The big revelation, when you study screenwriting, is how formulaic it is — three-act structure, turning points here here and here — and yet there’s always room to make it fresh. It’s like making a dress. You need a hole to stick your head through, two more for your arms and it has to be open at the bottom, but beyond that, it’s up to you. Make a simple black sheath, make a ball gown, make some old thing out of potato sacks (this is the category my own work falls into). They’re all dresses, but no one confuses one with another.

Sometimes I think I have no actual talent as a writer, only a highly developed ability to imitate others. So I enjoy this stuff, because all you have to do is follow the well-paved path: This happens, then something else happens, then something else happens and you wind it all up.

Remind me of this in another couple months, when I’m sweating blood over this damn thing.

Bad weather has settled in like a curse, although frankly, I don’t mind it. I’m out walking around every day and I don’t have to go to work — if winter went on for six months like this, I wouldn’t mind, as long as I didn’t have to go back to work until spring. But tonight we’re expecting an ice storm followed by a snowstorm, and the strong possibility of a snow day tomorrow, at least for Kate. We haven’t had a snow day yet, a miracle by Fort Wayne standards, when six flakes falling from the sky is cause for at least a two-hour delay. Safety, you know. Liability. And so on.

Speaking of liability and screenplays, Alan had a good idea for one the other day, after reading a down-low paragraph is a story about a plane crash in Lake Erie. The aircraft came down shortly after takeoff from Pelee Island (note that I didn’t say “plunged into the icy waters of Lake Erie,” perhaps proof that the journalese is falling from my prose style), one of the lake’s islands that supports a small year-round community.

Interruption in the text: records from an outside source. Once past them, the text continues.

Relaxed structures: Al3GaO6

One point defect at a time was put into Al3GaO6: O vacancy (site 2 of 6); Al vacancy (site 1 of 3); Al vacancy (site 2 of 3). The perfect cell has 30 atoms. Its lattice was held, and the atoms relaxed.

A neutral O vacancy (site 2 of 6) in Al3GaO6 (Cm), 30-atom cell, relaxed in r2SCAN:
29
Lattice="-1.3403 5.5014 -2.9478 6.6426 -2.7478 -1.4739 -5.3023 -2.7536 -4.4217" pbc="T T T"
O 0.236 -1.454 -7.36
Al -2.078 0.865 -7.369
O -1.203 -3.328 -5.878
O -1.781 -0.259 -5.877
O 1.812 0.315 -5.889
Al 0.649 1.624 -5.889
Ga -4.546 1.874 -5.899
O -2.54 2.169 -5.909
Al -0.638 -1.606 -5.82
O 1.043 -4.002 -4.423
O -3.465 -2.419 -4.42
Al -4.652 -1.134 -4.43
Ga 1.925 -0.943 -4.42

Anyway, the paragraph quoted a local woman who heard the crash and immediately went into hysterics. I think this was on a Saturday, but she thought it was Sunday, when, according to island ritual, all the high-school students on the island fly to the mainland for a week of schooling. She thought, mistakenly, that in one crash the island had lost all its teen-agers.

“Now that would be a movie,” Alan said.

“Someone already made it. ‘The Sweet Hereafter,'” I informed him. I bet he’ll be happy when I give up my delusions of Hollywood.

Ice coming down! Followed by snow! Don’t fly anywhere! See you tomorrow!